PASSAGE:
In my case, it was simply a case of thinking through what would happen: It was easy to dramatically think about it in terms of “total failure” at this point. Don’t! Remember to be rational: In the worst case scenario, I would have spent a year or two taking time “out”, learning a new language, making friends and living in a place I like – before doing something else. Doesn’t sound quite so bad now, does it?
In the best case scenario… I will achieve all my goals, make my vision reality and live the life I want to live. Taking it like that meant that even in the worst case scenario I was still gaining from making the changes – so there was really no need to hold back.

– Give yourself some easy wins
Remember the planning tips from the “Lists and SWIPES: Getting towards a clear vision and designing goals” post?  … here those plans came in particularly handy: Because the tools allowed me to visualise and work on “easy wins” first, which meant I started moving towards my goal, I managed to gain more confidence. In fact, some of those wins can really boost your confidence.

TASK INSTRUCTIONS:
According to the passage on thinking through worst and best case scenarios, how much time "out" would the writer have spent in the worst case?

INPUT DATA:
monoclinic Al2Ag2Te3Se (#5), selenium-on-aluminum antisite (Se_Al) by ML-r2SCAN+rVV10 with HSE06 band edges (remark: further charges may be stable) → (0/-) defect level above the top of the valence band 0.77 eV
tetragonal zinc indium telluride (#82), tellurium self-interstitial (Te_i) by ML-HSE06 (remark: further charges may be stable) → (0/-) defect level above the top of the valence band 1.55 eV
monoclinic CdCu2GeTeSe3 (#8), vacancy on the cadmium sublattice (V_Cd) by ML-r2SCAN+rVV10 with HSE06 band edges (remark: further charges may be stable) → (0/-) defect level above the top of the valence band 0.02 eV
scheelite-type calcium selenate, hydrogen substituting for oxygen (H_O) by ML-r2SCAN with HSE06 band edges (remark: further charges may be stable) → (0/-) defect level above the top of the valence band 3.15 eV
YSbSe3 (P21/m), Rh on Y's site by ML-r2SCAN+rVV10 with HSE06 band edges (remark: further charges may be stable) → (0/-) defect level above the top of the valence band 0.55 eV
tetragonal WScMnO6 (#102), aluminum substituting for manganese (Al_Mn) by ML-HSE06 (remark: further charges may be stable) → (0/-) defect level above the top of the valence band 0.75 eV
monoclinic Ca5Si2N6 (#12), lithium substituting for calcium (Li_Ca) by ML-r2SCAN with HSE06 band edges (remark: further charges may be stable) → (0/-) defect level above the top of the valence band 0.52 eV
CaMgMo6S8 (P1), N on S's site by ML-r2SCAN+rVV10 with HSE06 band edges (remark: further charges may be stable) → (0/-) defect level above the top of the valence band 0.31 eV
SnS2 (P63mc), N on S's site by ML-HSE06 (remark: further charges may be stable) → (0/-) defect level above the top of the valence band 1.39 eV
hexagonal zinc selenide (#186), nitrogen substituting for selenium (N_Se) by ML-r2SCAN+rVV10 with HSE06 band edges (remark: further charges may be stable) → (0/-) defect level above the top of the valence band 0.09 eV
tetragonal Ga2SiS (#122), silicon-on-sulfur antisite (Si_S) by ML-r2SCAN with HSE06 band edges (remark: further charges may be stable) → (0/-) defect level above the top of the valence band 0.39 eV
orthorhombic silver aluminum telluride (#21), tellurium-on-aluminum antisite (Te_Al) by ML-r2SCAN with HSE06 band edges (remark: further charges may be stable) → (0/-) defect level above the top of the valence band 0.86 eV
trigonal Hf2N2S (#164), silicon substituting for hafnium (Si_Hf) by ML-r2SCAN with HSE06 band edges (remark: further charges may be stable) → (0/-) defect level above the top of the valence band 2.01 eV
ZrTiS6 (Pm), Cl on S's site by ML-DD-RSH-CAM (remark: further charges may be stable) → (0/-) defect level above the top of the valence band 1.33 eV
cubic NbTmBa2O6 (#225), calcium substituting for thulium (Ca_Tm) by ML-r2SCAN with HSE06 band edges (remark: further charges may be stable; 4f levels left out) → (0/-) defect level above the top of the valence band 0.64 eV
orthorhombic scandium(III) selenide (#60), scandium self-interstitial (Sc_i) by ML-r2SCAN with HSE06 band edges (remark: further charges may be stable) → (0/-) defect level above the top of the valence band 1.98 eV
tetragonal Hf2Y2O5Se2 (#139), zirconium substituting for yttrium (Zr_Y) by ML-r2SCAN with HSE06 band edges (remark: further charges may be stable) → (0/-) defect level above the top of the valence band 2.97 eV
MgIn2C2 (P-3m1), Mg on In's site by ML-DD-RSH-CAM (remark: further charges may be stable) → (0/-) defect level above the top of the valence band 0.05 eV
SrHfO3 (Pnma), Sb on Hf's site by ML-DD-RSH-CAM (remark: further charges may be stable) → (0/-) defect level above the top of the valence band 5.11 eV
RbCuC2 (P4/mmm), Al on C's site by ML-r2SCAN with HSE06 band edges (remark: further charges may be stable) → (0/-) defect level above the top of the valence band 2.05 eV
Li3BS3 (Pnma), Mo on B's site by ML-DD-RSH-CAM (remark: further charges may be stable) → (0/-) defect level above the top of the valence band 4.22 eV
Bi6HfO8(PO4)2 (C2), Ge on Bi's site by ML-r2SCAN with HSE06 band edges (remark: further charges may be stable) → (0/-) defect level above the top of the valence band 2.10 eV
monoclinic ScLaSe3 (#12), magnesium substituting for scandium (Mg_Sc) by ML-HSE06 (remark: further charges may be stable) → (0/-) defect level above the top of the valence band 0.01 eV
Sr3SiGeO7 (P42), Ge vacancy by ML-HSE06 (remark: further charges may be stable) → (0/-) defect level above the top of the valence band 2.19 eV
Mg2SnS4 (Pnma), Sn on S's site by ML-HSE06 (remark: further charges may be stable) → (0/-) defect level above the top of the valence band 2.57 eV
Mg2Ga4B3AsSe6S4 (R-3m), S vacancy by ML-r2SCAN with HSE06 band edges (remark: further charges may be stable) → (0/-) defect level above the top of the valence band 1.49 eV
SmEr3S6 (P21/m), O on S's site by ML-r2SCAN+rVV10 with HSE06 band edges (remark: further charges may be stable; 4f levels left out) → (0/-) defect level above the top of the valence band 2.29 eV
cubic aluminum nitride (#216), magnesium substituting for aluminum (Mg_Al) by ML-HSE06 (remark: further charges may be stable) → (0/-) defect level above the top of the valence band 0.84 eV
NbPtIn (F-43m), interstitial In by ML-HSE06 (remark: further charges may be stable) → (0/-) defect level above the top of the valence band 1.02 eV
tetragonal CdSb2O6 (#136), vacancy on the antimony sublattice (V_Sb) by ML-r2SCAN with HSE06 band edges (remark: further charges may be stable) → (0/-) defect level above the top of the valence band 1.73 eV
AgIn2RuH7 (P63/mmc), H vacancy by ML-r2SCAN with HSE06 band edges (remark: further charges may be stable) → (0/-) defect level above the top of the valence band 1.58 eV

REPLY TO THE EXERCISE:
A year or two.